M4 Master OrgXtract

Team

  • Lorenzo Battiston
  • Laura Langhauser
  • Niklas Lengert
  • Sao Chi Pham
  • Viet Anh Jimmy Tran

Supervision

Stefan Wehrmeyer

Defining our Problem

To understand the problem better, we took a deep dive into the composition of organizational charts of German authorities. Every organizational chart not only looked different but also did not follow the same structure. The only thing they had in common was their format: PDF. We had a lot of discussion with the Open Knowledge Foundation about their objective to make these organizational charts machine-readable. Their answer was straightforward: To make research easier and, above all, faster. Organizational charts contain a great deal of information about the distribution of power positions. Automatically reading this data allows us to trace personnel structures and clarify any potential grievances. We needed to find an efficient solution to make large amounts of organizational charts machine readable and put them in a format that the Open Knowledge Foundation could easily research.

Research

It is relatively easy to read text out of PDFs. However, the difficult part is getting the information structured and ready to use. The research phase involved a great deal of trial and error. During the research phase, we tested different technologies to identify the best solution for our problem. We tested a number of natural language processing solutions to retrieve the names of organizational units, the people leading them and other responsibilities. Using a simple language model was not sufficient to deal with the output from PDF, which is why we needed to combine different solutions.
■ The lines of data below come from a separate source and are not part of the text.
Values estimated by a neural network for real and hypothetical materials (not calculations)

[ML-r2SCAN+rVV10] amorphous P70Si30 oxide (remark: a learned potential made the glass): formation energy = -2.4 eV per atom
[ML-r2SCAN] Pt [Fm-3m, cubic], dilute Pd impurity: heat of solution ΔH_sol from the pure element = -0.2 eV
[ML-r2SCAN] Zr [P6₃/mmc, hexagonal], dilute In impurity: heat of solution ΔH_sol from the pure element = -0.9 eV
[ML-r2SCAN] ZrNi2Ge2 [Pmmn]: predicted bandgap energy = 0.0 eV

## Mo7SiS16 [No. 8]
ML-r2SCAN results
bulk modulus B: 44 GPa

## La4Sc8Ag3Pd6 [No. 141]
ML-PBEsol results
bulk modulus B: 77 GPa

## VCoRhSn [No. 216]
ML-r2SCAN results
bulk modulus B: 186 GPa

## Nd(OH)3 [Ibca]
ML-r2SCAN results
bulk modulus B: 68 GPa

## Rb2K2RuO4 [No. 12]
ML-r2SCAN+U+rVV10 results
bulk modulus B: 39 GPa

## YPdAs [No. 62]
ML-r2SCAN+rVV10 results
bulk modulus B: 120 GPa

## Sr2ScCr3Si4Ag6Ir6 [No. 139]
ML-r2SCAN results
bulk modulus B: 118 GPa

## Zr4C2SbTe [No. 187]
ML-r2SCAN results
bulk modulus B: 142 GPa

## KNiNp2S4 [No. 63]
ML-r2SCAN+rVV10 results
bulk modulus B: 58 GPa

## InIrTe [P213]
ML-r2SCAN+rVV10 results
bulk modulus B: 125 GPa

## Lu3Zr2As5 [No. 166]
ML-r2SCAN results
bulk modulus B: 102 GPa

## Pt12H26Cl2N2O4Pd [No. 2]
ML-r2SCAN+rVV10 results
bulk modulus B: 46 GPa

## CrNb10MgAsTe15 [No. 6]
ML-r2SCAN results
bulk modulus B: 58 GPa

## Sc7B6C6N [No. 65]
ML-r2SCAN results
bulk modulus B: 184 GPa

## Sr2La5Th5O18H3 [No. 63]
ML-r2SCAN results
bulk modulus B: 120 GPa

## CuFeO3 [P2/m]
ML-r2SCAN+U results
bulk modulus B: 173 GPa

## Li2SiGa [No. 194]
ML-r2SCAN results
bulk modulus B: 51 GPa

## CsSi3As3 [No. 55]
ML-r2SCAN results
bulk modulus B: 24 GPa

## Y3Te2S [C2/m]
ML-r2SCAN+rVV10 results
bulk modulus B: 73 GPa

## Sr3Ni2Sn9Te4O22 [No. 146]
ML-r2SCAN results
bulk modulus B: 53 GPa

## MgHf2Al2 [No. 127]
ML-r2SCAN results
bulk modulus B: 103 GPa

## NiHgAuSnTe4 [I-4]
ML-r2SCAN+rVV10 results
bulk modulus B: 55 GPa

## Ni19FeO20 [No. 2]
ML-r2SCAN+U results
bulk modulus B: 212 GPa

## HoCoIn [Pnma]
ML-r2SCAN results
bulk modulus B: 79 GPa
Properties predicted by machine learning for materials that may not exist:

Calculations on TiCrB (P4/nmm) with ML-r2SCAN meta-GGA yield an estimated band gap of 0.0 eV. Calculations on the (11-3) surface of monoclinic Ga$_{4}$CdDy$_{9}$Na$_{3}$Ge$_{3}$S$_{28}$ (P2$_{1}$/c) (from the bulk band edges) with ML-r2SCAN meta-GGA (remark: 4f levels left out) yield an ionization energy of 6.2 eV.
# ML estimates

When crystalline ReW deposited on a-Al2O3, with 4.5 O/nm² at the interface is calculated with ML-r2SCAN meta-GGA (remark: a learned potential made the glass), the ideal work of separation with unrelaxed surfaces is 2.00 J/m2. We ran ML-r2SCAN+rVV10 on Cs2SiTe2Se [C2/m] and found that its me* is 1.18 m0. We ran ML-r2SCAN with HSE06's shift on a-Si–As–Se (38 at.% Si, 26 at.% As and 36 at.% Se) (remark: a learned potential made the glass; this method failed a lab check) and found that its predicted Tauc gap is 1.76 eV. We ran ML-r2SCAN+rVV10 on orthorhombic C8H18ClLiN2O4 [Fdd2] and found that its effective mass of holes is 14.2 m0. When rhombohedral Pd6Ba2GeAs [R-3m] is calculated with ML-r2SCAN meta-GGA, the bulk modulus B0 is 90 GPa. We ran ML-r2SCAN meta-GGA on the (111) surface of Ba3Y4Ni6As9 [P4/nmm] and found that its work function is 3.54 eV. When a (010)-oriented orthorhombic Cu5Sc surface [Cmmm] is calculated with ML-RPBE, the ΔE_CO* (RPBE) is -1.02 eV. When Al(111) on InTaO4(010) (wolframite structure) is calculated with ML-r2SCAN+rVV10 with HSE06 band edges, the n-type barrier height is 1.09 eV.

Estimates from a network trained on simulations for possibly hypothetical materials (not first-principles results):

With ML-r2SCAN+rVV10 with HSE06 band edges, we obtain for I4/mmm In(110) on Pbam PbZrO3(001) (remark: this method failed a lab check) an n-type SBH of 0.78 eV.
Calculations on the Fm$\bar{3}$m Ir$_2$P(100)/P$\bar{3}$m1 Ge$_2$As$_2$Te$_5$(0001) interface with ML-r2SCAN+rVV10 with HSE06 band edges (remark: this method failed a lab check) yield an n-type SBH of 0.09 eV.
Calculations on Fm-3m Cu(111) on R3m CdTiO3(11-20) with ML-r2SCAN+rVV10 with HSE06 band edges (remark: this method failed a lab check) yield an n-type SBH of 0.73 eV.
Calculations on the Pnma Ni$_2$Si(100)/Fm$\bar{3}$m YN(100) interface with ML-r2SCAN+rVV10 with HSE06 band edges (remark: this method failed a lab check) yield an n-type SBH of -0.06 eV.
With ML-r2SCAN+rVV10 with HSE06 band edges, we obtain for the Fm$\bar{3}$m Ni(100)/R$\bar{3}$m Bi$_2$Te$_3$(0001) interface (remark: this method failed a lab check) an n-type SBH of -0.66 eV.
Calculations on the Im$\bar{3}$m Cr(110)/R$\bar{3}$m YOF(0001) interface with ML-r2SCAN+rVV10 with HSE06 band edges (remark: this method failed a lab check) yield an n-type SBH of 2.14 eV.
Calculations on the Cmcm CaAg(111)/Fm$\bar{3}$m MgO(100) interface, fit 2 with ML-r2SCAN+rVV10 with HSE06 band edges (remark: this method failed a lab check) yield an n-type SBH of 2.40 eV.
With ML-r2SCAN+rVV10 with HSE06 band edges, we obtain for the P6$_3$/mmc Ti$_3$SiC$_2$(0001)/Fm$\bar{3}$m LiF(100) interface, fit 2 (remark: this method failed a lab check) an n-type SBH of 4.52 eV.
With ML-r2SCAN+rVV10 with HSE06 band edges, we obtain for I41md TaP(103) on Pcca BiGaO3(100), fit 3 (remark: this method failed a lab check) an n-type SBH of 0.42 eV.
With ML-r2SCAN+rVV10 with HSE06 band edges, we obtain for the I4$_1$/amd Mo$_2$N(001)/Cm AlGa$_3$N$_4$(010) [wurtzite (11-20)] interface (remark: this method failed a lab check) an n-type SBH of 1.33 eV.
With ML-r2SCAN+rVV10 with HSE06 band edges, we obtain for the P4$_2$/n Hf$_3$Ge(110)/Pnma YAlO$_3$(110) interface, fit 3 (remark: this method failed a lab check) an n-type SBH of 2.58 eV.
Calculations on the Fm$\bar{3}$m TbAs(100)/P4/nmm LaCuOSe(101) interface with ML-r2SCAN+rVV10 with HSE06 band edges (remark: this method failed a lab check; 4f levels left out) yield an n-type SBH of 1.57 eV.
Calculations on the Pm$\bar{3}$m TiIr$_3$(100)/Cmce BaB$_2$Se$_6$(001) interface with ML-r2SCAN+rVV10 with HSE06 band edges (remark: this method failed a lab check) yield an n-type SBH of 1.44 eV.
Calculations on the I4/mmm Gd$_2$BiO$_2$(103)/I4/mcm KInTe$_2$(100) interface with ML-r2SCAN+rVV10 with HSE06 band edges (remark: this method failed a lab check; 4f levels left out) yield an n-type SBH of 0.09 eV.
With ML-r2SCAN+rVV10 with HSE06 band edges, we obtain for the Pm$\bar{3}$m Pd$_3$Sn(111)/R$\bar{3}$ La$_4$Ti$_3$O$_{12}$(0001) interface (remark: this method failed a lab check) an n-type SBH of 1.45 eV.
Calculations on the Pm$\bar{3}$m ThTe(110)/R$\bar{3}$m RbNdSe$_2$(10$\bar{1}$4) interface with ML-r2SCAN+rVV10 with HSE06 band edges (remark: this method failed a lab check; 4f levels left out) yield an n-type SBH of 0.20 eV.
{"compound": "Ba0.5Sr0.5Hf0.25Sn0.75O3/Ca0.5Pb0.5ZrO3 on BaSnO3(001)", "method": "an ML model of a dielectric-dependent hybrid + SOC", "remark": "this method failed a lab check", "conduction-band edge of the second layer above that of the first layer [eV]": 1.10}
{"compound": "PtAl2 on BeTe(001)", "method": "ML-DFT-r2SCAN", "interfacial energy [J m-2]": 1.01}
{"compound": "ScFeGe", "space_group": "P-62m, no. 189", "method": "ML-DFT-r2SCAN", "electron-phonon resistivity at 300 K [micro-ohm cm]": 119}
{"compound": "bilayer NaHfPO3F(OH)", "method": "ML-r²SCAN+rVV10", "remark": "this method failed a lab check", "separation energy per unit area [J m-2]": 0.535}
{"compound": "SiGe (110) with a NbGe2 overlayer", "method": "ML-r²SCAN with HSE06 band edges", "remark": "this method failed a lab check", "Schottky barrier Φn [eV]": 0.68}
{"compound": "RbIO3 (11-20)/trigonal SiO2 (10-11) interface, fit 2", "method": "ML-r²SCAN+rVV10 with HSE06 band edges", "valence-band edge of the film above that of the substrate [eV]": 2.18}
{"compound": "In0.8125Ga0.1875P0.625Sb0.375/In0.9375Al0.0625P0.625Sb0.375 on InP(110)", "method": "ML-HSE06 + SOC", "remark": "this method failed a lab check", "valence-band edge of the first layer above that of the second layer [eV]": -0.04}
{"compound": "SrCaZr2As4O16", "space_group": "P21", "method": "ML-DFT-r2SCAN", "hole effective mass [mₑ]": 12.4}
{"compound": "K2Co(SO3)2", "space_group": "C2/m, no. 12", "method": "ML-r²SCAN+U", "hole effective mass [mₑ]": 6.4}
{"compound": "junction between Ga0.375In0.625As and Al0.9375In0.0625As grown on ZnSe(001)", "method": "ML-HSE06 + SOC", "remark": "this method failed a lab check", "conduction-band edge of the second layer above that of the first layer [eV]": 0.64}
{"compound": "Sr4CaSi2", "space_group": "Pbam", "method": "ML-DFT-r2SCAN", "predicted band-gap energy [eV]": 0.00}
{"compound": "CaLaYPo4", "space_group": "P-1, no. 2", "method": "ML-DFT-HSE06", "optical dielectric constant": 8.3}
{"compound": "Ti5Ta", "space_group": "Cm, no. 8", "system": "Ti–Ta exchange defect, charge: 0", "method": "ML-DFT-r2SCAN", "close anti-site pair energy [eV]": -0.08}
{"compound": "MnBe", "space_group": "P-6m2, no. 187", "method": "ML-DFT-r2SCAN", "E_f [eV atom⁻¹]": -0.05}
{"compound": "amorphous Ge32Sb21Se47", "method": "ML-DFT-HSE06", "remark": "a learned potential made the glass", "predicted energy gap excluding band tails [eV]": 1.61}
{"compound": "RuTe2 (100)/PbSe (111) interface", "method": "ML-r²SCAN+rVV10 with HSE06 band edges", "valence-band edge of the film above that of the substrate [eV]": -0.96}
{"compound": "MgCd3Se4", "space_group": "P63mc", "system": "(10-12) surface", "method": "ML-DFT-r2SCAN", "surface energy σ [J m-2]": 0.45}
{"compound": "Ni3SiO5", "space_group": "Cmm2, no. 35", "method": "ML-DFT-r2SCAN", "static relative permittivity": 9.9}
{"compound": "PbHg2S2I2", "space_group": "P4/mbm, no. 127", "method": "ML-r²SCAN+rVV10", "hole effective mass [mₑ]": 1.03}
{"compound": "Sr8Cr3N8", "space_group": "C2/m", "method": "ML-G0W0 with spin-orbit coupling", "predicted band-gap energy [eV]": 0.60}
{"compound": "Sr4CaZn5Pt5", "space_group": "Amm2, no. 38", "method": "ML-DFT-r2SCAN", "plasma energy ħω_p [eV]": 3.52}
{"compound": "Ra3Al2Se6", "space_group": "C2, no. 5", "system": "temperature: 300", "method": "ML-DFT-r2SCAN", "direction-averaged phonon thermal conductivity of the isotopically pure crystal at 300 K from the Boltzmann transport equation with r2SCAN [W/m·K]": 0.50}
{"compound": "ordered Sc0.25Ga0.75N", "space_group": "P-43m, no. 215", "system": "point defect Ga_i", "method": "ML-DFT-HSE06", "remark": "further charges may be stable", "charge-state transition level (0/+) referenced to the VBM [eV]": 3.31}
{"compound": "MgGaPS", "space_group": "P3m1, no. 156", "method": "ML-DFT-r2SCAN", "optical dielectric constant calculated with r2SCAN": 6.09}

Estimates, from a fitted model

Columns: ML-estimated band gap [eV]; ML-estimated atomic volume [Å³]; ML-estimated thermal conductivity [W/(cm K)]; ML-estimated shear modulus [GPa]; ML-estimated formation enthalpy per atom [eV per atom]
ScTl0.98Cu0.02Se2 = 0.9 25.5 0.0110 25.6 -1.36
Zn0.7Mg0.3WO4 = 3.9 11.15 0.0276 56 -2.26
La0.8Y0.2H3 = 2.1 11.00 0.0334 43.1 -0.61
As2 Se6 Sr1 Zr1 = 1.1 26.0 0.0077 17.1 -0.96
Fe3 O9 P2 = 1.2 11.22 0.057 54 -2.11
HfS0.67Se1.33 = 1.4 24.1 0.050 25.6 -1.59
Cu0.9Eu0.1AlBr4 (P-42c, #112) = 4.1 30.0 0.0069 8.0 -1.21
Te3P2 (C2/m) = 1.0 27.3 0.0177 17.3 0.04
Sb0.21Bi0.79SeI = 1.4 32.1 0.0059 10.9 -0.34
As2 La1 Mn2 = 0.44 20.9 0.0273 34.5 -0.90
InSn3Ge2Bi3Se14 = 0.9 26.7 0.0054 16.7 -0.41
La2 P4 S16 Sr3 (Pbcn, #60) = 3.4 24.2 0.0098 18.0 -1.38
Zr0.188Ba1.692Ru15Te32 = 0.30 23.7 0.0251 51 -0.46
Ag4 Na2 O3 = 1.9 15.92 0.0144 17.0 -0.68
Co1 P1 Se3 = 1.4 21.4 0.052 20.1 -0.31
Cu1 O10 Se2 Tl6 = 2.3 18.22 0.0086 13.3 -0.88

## NbN(001) (rock salt type) covered by Pb(001)
ML-r²SCAN+rVV10 results
remark: this method failed a lab check
work of separation: 0.97 J/m²

## Li3PO4(110) (lithiophosphate type) covered by Ni(001)
ML-r²SCAN+rVV10 results
remark: this method failed a lab check
work of separation: 0.70 J/m²

## CaWO4(001) (scheelite type) covered by Tl(0001)
ML-r²SCAN+rVV10 results
remark: this method failed a lab check
work of separation: 0.33 J/m²

## CaCO3(10−14) (calcite type) covered by RuAl(110)
ML-r²SCAN+rVV10 results
remark: this method failed a lab check
work of separation: 0.69 J/m²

Estimates, from a fitted model

Example 2.3. GeH5CI3N2 (Pm-3m) has an ML-estimated ionization energy of 5.62 electronvolts.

| crystal | method | remark | work of adhesion [J/m²] |
|---|---|---|---|
| two-layer NiPtTe4 slab | ML-r2SCAN+rVV10 | this method failed a lab check | 0.563 |
| two-layer SnPHO3 slab | ML-r2SCAN+rVV10 | this method failed a lab check | 0.320 |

At the ML-r2SCAN meta-GGA level, Hf₃W (space group #10) shows a resistivity–mean free path product (ρλ) of 10.6 ×10⁻¹⁶ Ω m². According to ML-r2SCAN+rVV10, MgSn₂Sb₂ (space group #194) has a resistivity–mean free path product (ρλ) of 39.9 ×10⁻¹⁶ Ω m².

formula	space group	system	theory	remark	result
SrZrSeS2	P3m1	-	ML-r2SCANh	-	optical dielectric constant 6.77
Ga2MnSi3	P-4m2, tetragonal	-	ML-r2SCAN	-	estimated energy gap 0.00 eV
Ga3Ru4Zr2	C2/m, monoclinic	-	ML-r2SCAN	-	bulk modulus B 186 GPa
ScSiH	P6_3/mmc, hexagonal	-	ML-r2SCAN	-	shear modulus 72 GPa
Nb3Ca on top of amorphous SiO2	-	-	ML-r2SCAN	a learned potential made the glass	unrelaxed work of separation 2.39 J/m^2
BeCu2SiTe4	Pc, monoclinic	N_i	an ML model of the study of a defect (r2SCAN+rVV10, against HSE06's band edges)	further charges may be stable	defect formation energy (DFE) with EF at the center of the band gap, under defect-favoring growth conditions 3.40 eV
IrAgS2	P6_3/mmc, hexagonal	-	ML-r2SCAN	-	optical dielectric constant 10.7
In0.3125Al0.6875As0.1875P0.8125/In0.875Ga0.125P on InAs(001)	-	-	ML-HSE06 + SOC	this method failed a lab check	conduction band lineup (second layer measured from the first layer) -0.27 eV
Pd2LaAl	Fm-3m	Al and Pd on each other's sites, charge: 0	ML-r2SCAN	-	E_f (close antisite pair) 0.88 eV
(0001) Sr3Sb4O12I2 surface	P-3, trigonal	-	ML-r2SCAN+rVV10	-	γ_surf 0.11 J/m^2
(110) W3Hf3S surface	Fd-3m, cubic	-	ML-r2SCAN	-	γ_surf 2.25 J/m^2
Fe	P63/mmc	dilute Ni solute	ML-r2SCAN	-	ΔH_sol (elemental solute reference) -0.05 eV
(110) TiZrTe4 surface	P2/m, monoclinic	-	ML-r2SCAN	-	vacuum work function 5.08 eV
BaMgSn	Pnma	interstitial Pd	an ML model of the study of a defect (r2SCAN, against HSE06's band edges)	further charges may be stable	defect formation energy (DFE) with EF at the center of the band gap, under defect-favoring growth conditions 1.19 eV
BiLaSeS2	R3m, rhombohedral	-	ML-HSE06	-	estimated energy gap 1.93 eV
Ba2NOF5	I4mm, tetragonal	-	ML-r2SCAN	-	hole mass 10.4 m_0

Values estimated by a neural network for real and hypothetical materials.

Ge2P2S6 in Pc, Br_S, at the allowed chemical potentials that minimize its formation energy; ML-r2SCAN+rVV10 with HSE06 band edges (remark: further charges may be stable); formation energy with Fermi level in mid gap: 1.39 eV
CaSe (calcium selenide) in Fm-3m, N_Se, at the allowed chemical potentials that minimize its formation energy; ML-r2SCAN+rVV10 with HSE06 band edges (remark: further charges may be stable); formation energy with Fermi level in mid gap: 1.46 eV
HgS (mercuric sulfide) in P3221, Hg_i, at the allowed chemical potentials that minimize its formation energy; ML-r2SCAN+rVV10 with HSE06 band edges (remark: further charges may be stable); formation energy with Fermi level in mid gap: 1.36 eV
Cd2As7I in P21/m, Mg_i; an ML model of the study of a defect (r2SCAN, against HSE06's band edges) (remark: further charges may be stable); defect's formation energy in mid-gap, under the growth that favours it: 1.81 eV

Within ML-r²SCAN+rVV10, ML BiOBr/Ru(0001) is found to have a Wad (unrelaxed) of 0.61 J/m².

Within ML-r²SCAN, Pt3Si2 (P21) is found to have a shear modulus G of 59 GPa.

The (210) surface of ZrNbCoNiSi2 (Pmn21) was studied in ML-r²SCAN, where its specific surface energy equals 2.39 J/m².

Within ML-HSE06 + SOC, the ZnSe/In0.1875Ga0.8125As heterojunction, pseudomorphic on GaAs(001) (remark: this method failed a lab check) is found to have a valence band offset (ZnSe relative to In0.1875Ga0.8125As) of -0.97 eV.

ML-r2SCAN+rVV10 gives amorphous Sb8Se83Te9 (remark: a learned potential made the glass) a modulus of elasticity of 13.8 GPa. ML-r2SCAN+rVV10 gives amorphous As27In2Te71 (remark: a learned potential made the glass) a modulus of elasticity of 19.2 GPa. ML-r2SCAN+rVV10 predicts that amorphous Ga0.5Al0.27Zn0.15In0.08O1.425 (remark: a learned potential made the glass) has a modulus of elasticity of 116 GPa. ML-r2SCAN+rVV10 gives amorphous Ti84W16 oxide (remark: a learned potential made the glass) a modulus of elasticity of 98 GPa. ML-DFT (r2SCAN) gives amorphous Al20Co25Fe55 (remark: a learned potential made the glass; the modulus is about 15% above a fully relaxed glass's) a modulus of elasticity of 149 GPa. ML-r2SCAN+rVV10 predicts that amorphous Te0.55Ti0.45O2 (remark: a learned potential made the glass) has a modulus of elasticity of 62 GPa. ML-r2SCAN+rVV10 gives amorphous Zn30Se50Te20 (remark: a learned potential made the glass) a modulus of elasticity of 26.5 GPa. ML-DFT (r2SCAN) gives amorphous Fe48B52 (remark: a learned potential made the glass; the modulus is about 15% above a fully relaxed glass's) a modulus of elasticity of 244 GPa.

To get all the necessary information, we must pre-process the text by removing unnecessary content from the documents, match patterns to extract data and then use a named entity recognition system.

Project Planning

At the beginning of our project, we divided our group into distinct sub-teams, each responsible for conducting research in a specific area. We then planned our project using a Trello board, which enabled us to split all our tasks into an organized format and assign each task to different project members. We split into groups to tackle different project areas. One team was responsible for implementing the algorithm for extracting structured data, while the other team worked on the visualization and interactive web interface to demonstrate the capabilities of our tool.